The company does point out that the grievance procedure set out in Article 10 of the General Agreement covers complaints by "[a]ny individual employee or group of employees," and contrasts this phrase with the words "an employee" in the arbitration provisions of the JTPA. We fail to see the significance of this contrast. The company points to no evidence that these two clauses were drafted with reference to one another; indeed, the company is at great pains to point out that these agreements are "entirely separate." Brief for Appellee at 7; see notes 2 & 3 supra. Thus, the differing terminology could as well be attributable to what different draftsmen thought was neces sary to provide for group arbitration, cf. note 5 infra (collecting statutes written in the singular but commonly used for multi-plaintiff litigation), as to any intent to exclude group arbitration. The union could just as well argue that the omission of the word "individual" in the JTPA manifests an intent not to limit JTPA issues to "individual" arbitration. Neither inference is a strong one. The strength of any inference to be drawn from this contrast is weakened even further by the fact that the quoted phrase is from the General Agreement's grievance, not arbitration, provisions.

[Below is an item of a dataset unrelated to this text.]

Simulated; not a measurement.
{"formula": "TeO2", "space_group": "Pbca", "property": "shifts of the vibrations at Γ with pressure", "method": {"name": "harmonic modes at Γ, from force constants by displacements in r²SCAN+rVV10, in cells with 2% less and more volume, with the shape and atoms relaxed", "program": "The DFT code, with our own scripts for the modes and their slopes", "known_error": "In our tests on 14 insulators without moments, half of 62 measured slopes, all under 10 cm⁻¹ per GPa, were met within 0.4, and nine in ten within 1.1."}, "notes": ["A Grüneisen parameter is −d ln ν/d ln V, and a slope is that times the frequency over the bulk modulus, both at zero pressure and 0 K.", "Under 50 cm⁻¹ neither a Grüneisen parameter nor a slope counts as a value, since a small error in the forces can change them much.", "In our tests, two codes' Grüneisen parameters differed by up to 0.15 for lines above 170 cm⁻¹, and mostly by up to 0.4 for those from 90 to 150, and none under 90 was compared. For a line near 90 cm⁻¹ that pressure softens fast, they were −5.9 and −4.4.", "Polar modes are taken at their transverse frequencies.", "The values leave out spin–orbit coupling.", "The remaining notes are on the crystal's structure and ground state.", "A real form can lie above another if it is made at high pressure or temperature. DFT can also misrank two forms, as r²SCAN puts rutile above anatase, and hcp Co above bcc.", "The gap in r²SCAN+rVV10 is typically 20 to 30% too narrow, by our tests."], "structure": {"cell": {"a": 5.359, "b": 5.61, "c": 12.159}, "sites": [["Te", "8c", 0.0205, 0.123, 0.1177], ["O", "8c", 0.139, 0.1697, 0.9715], ["O", "8c", 0.2137, 0.0808, 0.6666]], "relaxed_in": "r²SCAN+rVV10", "starting_structure": "a measured one from the Crystallography Open Database"}, "values": {"highest_mode_slope_cm-1_per_GPa": 0.7, "highest_mode_gruneisen_parameter": 0.03, "least_gruneisen_parameter_of_modes_from_50_cm-1": -0.34, "modes": [{"frequency_cm-1": 29, "symmetry": "Au", "allowed_in": "neither Raman nor infrared", "gruneisen_parameter": null, "slope_cm-1_per_GPa": null, "kinetic_energy_and_motion": "Te 79%, O 21%"}, {"frequency_cm-1": 43, "symmetry": "B1u", "allowed_in": "infrared", "gruneisen_parameter": null, "slope_cm-1_per_GPa": null, "kinetic_energy_and_motion": "Te 79%, O 21%"}, {"frequency_cm-1": 55, "symmetry": "B2u", "allowed_in": "infrared", "gruneisen_parameter": 4.9, "slope_cm-1_per_GPa": 7.6, "kinetic_energy_and_motion": "Te 77%, O 23%"}, {"frequency_cm-1": 57, "symmetry": "B1g", "allowed_in": "Raman", "gruneisen_parameter": -0.3, "slope_cm-1_per_GPa": -0.5, "kinetic_energy_and_motion": "Te 91%"}, {"frequency_cm-1": 66, "symmetry": "Ag", "allowed_in": "Raman", "gruneisen_parameter": 0.5, "slope_cm-1_per_GPa": 0.8, "kinetic_energy_and_motion": "Te 75%, O 25%"}, {"frequency_cm-1": 67, "symmetry": "B2g", "allowed_in": "Raman", "gruneisen_parameter": 0.8, "slope_cm-1_per_GPa": 1.5, "kinetic_energy_and_motion": "Te 93%"}, {"frequency_cm-1": 72, "symmetry": "B3g", "allowed_in": "Raman", "gruneisen_parameter": 0.6, "slope_cm-1_per_GPa": 1.3, "kinetic_energy_and_motion": "Te 67%, O 33%"}, {"frequency_cm-1": 90, "symmetry": "Au", "allowed_in": "neither Raman nor infrared", "gruneisen_parameter": 0.7, "slope_cm-1_per_GPa": 1.8, "kinetic_energy_and_motion": "Te 93%"}, {"frequency_cm-1": 93, "symmetry": "B3u", "allowed_in": "infrared", "gruneisen_parameter": 1.1, "slope_cm-1_per_GPa": 2.8, "kinetic_energy_and_motion": "Te 92%"}, {"frequency_cm-1": 105, "symmetry": "Ag", "allowed_in": "Raman", "gruneisen_parameter": 0.3, "slope_cm-1_per_GPa": 1.0, "kinetic_energy_and_motion": "O 78%, Te 22%"}, {"frequency_cm-1": 111, "symmetry": "B3g", "allowed_in": "Raman", "gruneisen_parameter": 0.4, "slope_cm-1_per_GPa": 1.4, "kinetic_energy_and_motion": "O 71%, Te 29%"}, {"frequency_cm-1": 147, "symmetry": "B2u", "allowed_in": "infrared", "gruneisen_parameter": 0.8, "slope_cm-1_per_GPa": 3.4, "kinetic_energy_and_motion": "O 74%, Te 26%"}, {"frequency_cm-1": 148, "symmetry": "B1u", "allowed_in": "infrared", "gruneisen_parameter": 0.7, "slope_cm-1_per_GPa": 2.8, "kinetic_energy_and_motion": "O 87%"}, {"frequency_cm-1": 167, "symmetry": "Au", "allowed_in": "neither Raman nor infrared", "gruneisen_parameter": 0.5, "slope_cm-1_per_GPa": 2.2, "kinetic_energy_and_motion": "O 51%, Te 49%"}, {"frequency_cm-1": 171, "symmetry": "B2g", "allowed_in": "Raman", "gruneisen_parameter": -0.24, "slope_cm-1_per_GPa": -1.2, "kinetic_energy_and_motion": "Te 87%"}, {"frequency_cm-1": 172, "symmetry": "B2u", "allowed_in": "infrared", "gruneisen_parameter": 0.75, "slope_cm-1_per_GPa": 3.6, "kinetic_energy_and_motion": "O 56%, Te 44%"}, {"frequency_cm-1": 174, "symmetry": "B3u", "allowed_in": "infrared", "gruneisen_parameter": 0.8, "slope_cm-1_per_GPa": 3.9, "kinetic_energy_and_motion": "O 56%, Te 44%"}, {"frequency_cm-1": 179, "symmetry": "B1u", "allowed_in": "infrared", "gruneisen_parameter": 1.38, "slope_cm-1_per_GPa": 6.9, "kinetic_energy_and_motion": "Te 55%, O 45%"}, {"frequency_cm-1": 181, "symmetry": "B1g", "allowed_in": "Raman", "gruneisen_parameter": 0.23, "slope_cm-1_per_GPa": 1.2, "kinetic_energy_and_motion": "Te 84%, O 16%"}, {"frequency_cm-1": 189, "symmetry": "Ag", "allowed_in": "Raman", "gruneisen_parameter": 0.05, "slope_cm-1_per_GPa": 0.2, "kinetic_energy_and_motion": "Te 72%, O 28%"}, {"frequency_cm-1": 194, "symmetry": "B3g", "allowed_in": "Raman", "gruneisen_parameter": 0.31, "slope_cm-1_per_GPa": 1.7, "kinetic_energy_and_motion": "Te 61%, O 39%"}, {"frequency_cm-1": 215, "symmetry": "B1g", "allowed_in": "Raman", "gruneisen_parameter": 0.26, "slope_cm-1_per_GPa": 1.5, "kinetic_energy_and_motion": "O 88%"}, {"frequency_cm-1": 217, "symmetry": "B3g", "allowed_in": "Raman", "gruneisen_parameter": 0.4, "slope_cm-1_per_GPa": 2.5, "kinetic_energy_and_motion": "O 71%, Te 29%"}, {"frequency_cm-1": 218, "symmetry": "B2g", "allowed_in": "Raman", "gruneisen_parameter": 0.32, "slope_cm-1_per_GPa": 2.0, "kinetic_energy_and_motion": "O 75%, Te 25%"}, {"frequency_cm-1": 218, "symmetry": "Ag", "allowed_in": "Raman", "gruneisen_parameter": 0.21, "slope_cm-1_per_GPa": 1.3, "kinetic_energy_and_motion": "O 78%, Te 22%"}, {"frequency_cm-1": 235, "symmetry": "Ag", "allowed_in": "Raman", "gruneisen_parameter": 0.76, "slope_cm-1_per_GPa": 5.0, "kinetic_energy_and_motion": "Te 67%, O 33%"}, {"frequency_cm-1": 237, "symmetry": "B3g", "allowed_in": "Raman", "gruneisen_parameter": 0.35, "slope_cm-1_per_GPa": 2.3, "kinetic_energy_and_motion": "Te 77%, O 23%"}, {"frequency_cm-1": 241, "symmetry": "B2g", "allowed_in": "Raman", "gruneisen_parameter": 0.46, "slope_cm-1_per_GPa": 3.1, "kinetic_energy_and_motion": "Te 75%, O 25%"}, {"frequency_cm-1": 243, "symmetry": "B1g", "allowed_in": "Raman", "gruneisen_parameter": 0.48, "slope_cm-1_per_GPa": 3.2, "kinetic_energy_and_motion": "Te 88%"}, {"frequency_cm-1": 243, "symmetry": "Au", "allowed_in": "neither Raman nor infrared", "gruneisen_parameter": 0.28, "slope_cm-1_per_GPa": 1.9, "kinetic_energy_and_motion": "O 63%, Te 37%"}, {"frequency_cm-1": 253, "symmetry": "B3u", "allowed_in": "infrared", "gruneisen_parameter": 0.31, "slope_cm-1_per_GPa": 2.2, "kinetic_energy_and_motion": "O 64%, Te 36%"}, {"frequency_cm-1": 272, "symmetry": "B3u", "allowed_in": "infrared", "gruneisen_parameter": -0.18, "slope_cm-1_per_GPa": -1.4, "kinetic_energy_and_motion": "O 84%, Te 16%"}, {"frequency_cm-1": 276, "symmetry": "Au", "allowed_in": "neither Raman nor infrared", "gruneisen_parameter": -0.07, "slope_cm-1_per_GPa": -0.5, "kinetic_energy_and_motion": "O 85%, Te 15%"}, {"frequency_cm-1": 282, "symmetry": "B1u", "allowed_in": "infrared", "gruneisen_parameter": -0.34, "slope_cm-1_per_GPa": -2.7, "kinetic_energy_and_motion": "O 87%"}, {"frequency_cm-1": 284, "symmetry": "B2u", "allowed_in": "infrared", "gruneisen_parameter": -0.14, "slope_cm-1_per_GPa": -1.1, "kinetic_energy_and_motion": "O 86%"}, {"frequency_cm-1": 315, "symmetry": "B1u", "allowed_in": "infrared", "gruneisen_parameter": 0.5, "slope_cm-1_per_GPa": 4.4, "kinetic_energy_and_motion": "O 63%, Te 37%"}, {"frequency_cm-1": 322, "symmetry": "B2g", "allowed_in": "Raman", "gruneisen_parameter": 0.65, "slope_cm-1_per_GPa": 5.8, "kinetic_energy_and_motion": "O 99%"}, {"frequency_cm-1": 322, "symmetry": "B2u", "allowed_in": "infrared", "gruneisen_parameter": 0.07, "slope_cm-1_per_GPa": 0.6, "kinetic_energy_and_motion": "O 65%, Te 35%; stretches Te–O"}, {"frequency_cm-1": 328, "symmetry": "B3u", "allowed_in": "infrared", "gruneisen_parameter": 0.26, "slope_cm-1_per_GPa": 2.4, "kinetic_energy_and_motion": "O 85%, Te 15%; stretches Te–O"}, {"frequency_cm-1": 329, "symmetry": "B1g", "allowed_in": "Raman", "gruneisen_parameter": 0.73, "slope_cm-1_per_GPa": 6.7, "kinetic_energy_and_motion": "O 99%"}, {"frequency_cm-1": 339, "symmetry": "Au", "allowed_in": "neither Raman nor infrared", "gruneisen_parameter": 0.33, "slope_cm-1_per_GPa": 3.1, "kinetic_energy_and_motion": "O 91%"}, {"frequency_cm-1": 357, "symmetry": "B1g", "allowed_in": "Raman", "gruneisen_parameter": 0.31, "slope_cm-1_per_GPa": 3.1, "kinetic_energy_and_motion": "O 88%"}, {"frequency_cm-1": 360, "symmetry": "B2g", "allowed_in": "Raman", "gruneisen_parameter": 0.33, "slope_cm-1_per_GPa": 3.3, "kinetic_energy_and_motion": "O 92%"}, {"frequency_cm-1": 366, "symmetry": "Ag", "allowed_in": "Raman", "gruneisen_parameter": 0.32, "slope_cm-1_per_GPa": 3.3, "kinetic_energy_and_motion": "O 72%, Te 28%"}, {"frequency_cm-1": 397, "symmetry": "Au", "allowed_in": "neither Raman nor infrared", "gruneisen_parameter": 0.24, "slope_cm-1_per_GPa": 2.6, "kinetic_energy_and_motion": "O 98%"}, {"frequency_cm-1": 404, "symmetry": "B3g", "allowed_in": "Raman", "gruneisen_parameter": 0.74, "slope_cm-1_per_GPa": 8.3, "kinetic_energy_and_motion": "O 77%, Te 23%"}, {"frequency_cm-1": 409, "symmetry": "B3u", "allowed_in": "infrared", "gruneisen_parameter": 0.37, "slope_cm-1_per_GPa": 4.2, "kinetic_energy_and_motion": "O 99%"}, {"frequency_cm-1": 445, "symmetry": "B2u", "allowed_in": "infrared", "gruneisen_parameter": 0.26, "slope_cm-1_per_GPa": 3.2, "kinetic_energy_and_motion": "O 95%"}, {"frequency_cm-1": 445, "symmetry": "Ag", "allowed_in": "Raman", "gruneisen_parameter": 0.15, "slope_cm-1_per_GPa": 1.9, "kinetic_energy_and_motion": "O 97%; stretches Te–O"}, {"frequency_cm-1": 446, "symmetry": "B1u", "allowed_in": "infrared", "gruneisen_parameter": 0.2, "slope_cm-1_per_GPa": 2.6, "kinetic_energy_and_motion": "O 94%"}, {"frequency_cm-1": 446, "symmetry": "B3g", "allowed_in": "Raman", "gruneisen_parameter": 0.2, "slope_cm-1_per_GPa": 2.5, "kinetic_energy_and_motion": "O 98%; stretches Te–O"}, {"frequency_cm-1": 483, "symmetry": "B2g", "allowed_in": "Raman", "gruneisen_parameter": 0.2, "slope_cm-1_per_GPa": 2.7, "kinetic_energy_and_motion": "O 98%; stretches Te–O"}, {"frequency_cm-1": 484, "symmetry": "B1g", "allowed_in": "Raman", "gruneisen_parameter": 0.22, "slope_cm-1_per_GPa": 3.0, "kinetic_energy_and_motion": "O 98%; stretches Te–O"}, {"frequency_cm-1": 555, "symmetry": "B1u", "allowed_in": "infrared", "gruneisen_parameter": -0.02, "slope_cm-1_per_GPa": -0.3, "kinetic_energy_and_motion": "O 94%; stretches Te–O"}, {"frequency_cm-1": 558, "symmetry": "B2u", "allowed_in": "infrared", "gruneisen_parameter": -0.09, "slope_cm-1_per_GPa": -1.4, "kinetic_energy_and_motion": "O 94%; stretches Te–O"}, {"frequency_cm-1": 571, "symmetry": "Ag", "allowed_in": "Raman", "gruneisen_parameter": -0.04, "slope_cm-1_per_GPa": -0.7, "kinetic_energy_and_motion": "O 94%; stretches Te–O"}, {"frequency_cm-1": 576, "symmetry": "B3g", "allowed_in": "Raman", "gruneisen_parameter": 0.01, "slope_cm-1_per_GPa": 0.2, "kinetic_energy_and_motion": "O 93%; stretches Te–O"}, {"frequency_cm-1": 583, "symmetry": "B3u", "allowed_in": "infrared", "gruneisen_parameter": -0.22, "slope_cm-1_per_GPa": -3.6, "kinetic_energy_and_motion": "O 89%; stretches Te–O"}, {"frequency_cm-1": 583, "symmetry": "Au", "allowed_in": "neither Raman nor infrared", "gruneisen_parameter": -0.2, "slope_cm-1_per_GPa": -3.3, "kinetic_energy_and_motion": "O 90%; stretches Te–O"}, {"frequency_cm-1": 632, "symmetry": "B2g", "allowed_in": "Raman", "gruneisen_parameter": -0.34, "slope_cm-1_per_GPa": -6.1, "kinetic_energy_and_motion": "O 95%; stretches Te–O"}, {"frequency_cm-1": 634, "symmetry": "B1g", "allowed_in": "Raman", "gruneisen_parameter": -0.33, "slope_cm-1_per_GPa": -5.8, "kinetic_energy_and_motion": "O 95%; stretches Te–O"}, {"frequency_cm-1": 656, "symmetry": "Ag", "allowed_in": "Raman", "gruneisen_parameter": -0.14, "slope_cm-1_per_GPa": -2.5, "kinetic_energy_and_motion": "O 96%; stretches Te–O"}, {"frequency_cm-1": 657, "symmetry": "B3g", "allowed_in": "Raman", "gruneisen_parameter": -0.14, "slope_cm-1_per_GPa": -2.5, "kinetic_energy_and_motion": "O 96%; stretches Te–O"}, {"frequency_cm-1": 684, "symmetry": "B1u", "allowed_in": "infrared", "gruneisen_parameter": -0.18, "slope_cm-1_per_GPa": -3.5, "kinetic_energy_and_motion": "O 90%; stretches Te–O"}, {"frequency_cm-1": 708, "symmetry": "Au", "allowed_in": "neither Raman nor infrared", "gruneisen_parameter": -0.26, "slope_cm-1_per_GPa": -5.2, "kinetic_energy_and_motion": "O 94%; stretches Te–O"}, {"frequency_cm-1": 711, "symmetry": "B3u", "allowed_in": "infrared", "gruneisen_parameter": -0.21, "slope_cm-1_per_GPa": -4.2, "kinetic_energy_and_motion": "O 95%; stretches Te–O"}, {"frequency_cm-1": 711, "symmetry": "B2g", "allowed_in": "Raman", "gruneisen_parameter": -0.06, "slope_cm-1_per_GPa": -1.2, "kinetic_energy_and_motion": "O 96%; stretches Te–O"}, {"frequency_cm-1": 713, "symmetry": "B1g", "allowed_in": "Raman", "gruneisen_parameter": -0.02, "slope_cm-1_per_GPa": -0.3, "kinetic_energy_and_motion": "O 96%; stretches Te–O"}, {"frequency_cm-1": 755, "symmetry": "B2u", "allowed_in": "infrared", "gruneisen_parameter": 0.03, "slope_cm-1_per_GPa": 0.7, "kinetic_energy_and_motion": "O 88%; stretches Te–O"}], "bulk_modulus_GPa": 36, "percent_change_of_axes_for_1_percent_of_volume": {"a": 0.61, "b": 0.02, "c": 0.37}}, "measured": ["Measured: bulk modulus 51.3 GPa (orthorhombic)."], "ground_state": {"method": "r²SCAN+rVV10", "program": "dft", "energy_above_hull_meV_per_atom": 7, "magnetic_order": "none"}, "notes_on_the_results": {"notes": ["A separate calculation of its harmonic spectrum, by frozen waves, found no imaginary mode at its own wavevectors.", "The remaining notes are on the crystal's structure and ground state.", "The crystal lies 7 meV per atom above another structure of this formula, a measured one (COD 1530871) in space group P4_32_12, whose strongest bonds, judged by their lengths, form a three-dimensional network."]}, "run_times": {"this_property": ["r²SCAN+rVV10 relaxation in a fixed cell, 6 runs (24 atoms, 100 k-points): from 15 s (1 step) to 48 s (7 steps) on 16 vCPUs (AMD EPYC), summing to 3.1 min.", "r²SCAN+rVV10 finite-difference Γ-point phonons with their ground state, 3 runs (24 atoms, 48 k-points): 2.2 to 2.7 min each on 16 vCPUs (AMD EPYC), summing to 7.3 min.", "Together these used 2.8 vCPU-hours."]}}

Without any evidence that the contrasting phrases were consciously written to accomplish the specific result the company ascribes to them, we cannot attach much significance to the contrast.
. See, e. g., 42 U.S.C. § 2000e-5(f)(l) (granting the right to bring a civil action to "the person claiming to be aggrieved") (emphasis added); 42 U.S.C. § 1983 (granting right of action to "any citizen . or other person " subjected to deprivation of federal rights under color of state law) (emphasis added); 15 U.S.C. § 78i (granting right of action to "the person . . . injured" by manipulation of security prices) (emphasis added); 15 U.S.C. § 78r (granting right of action to "A person seeking" damages for misleading statements under Securities Act of 1934) (emphasis added).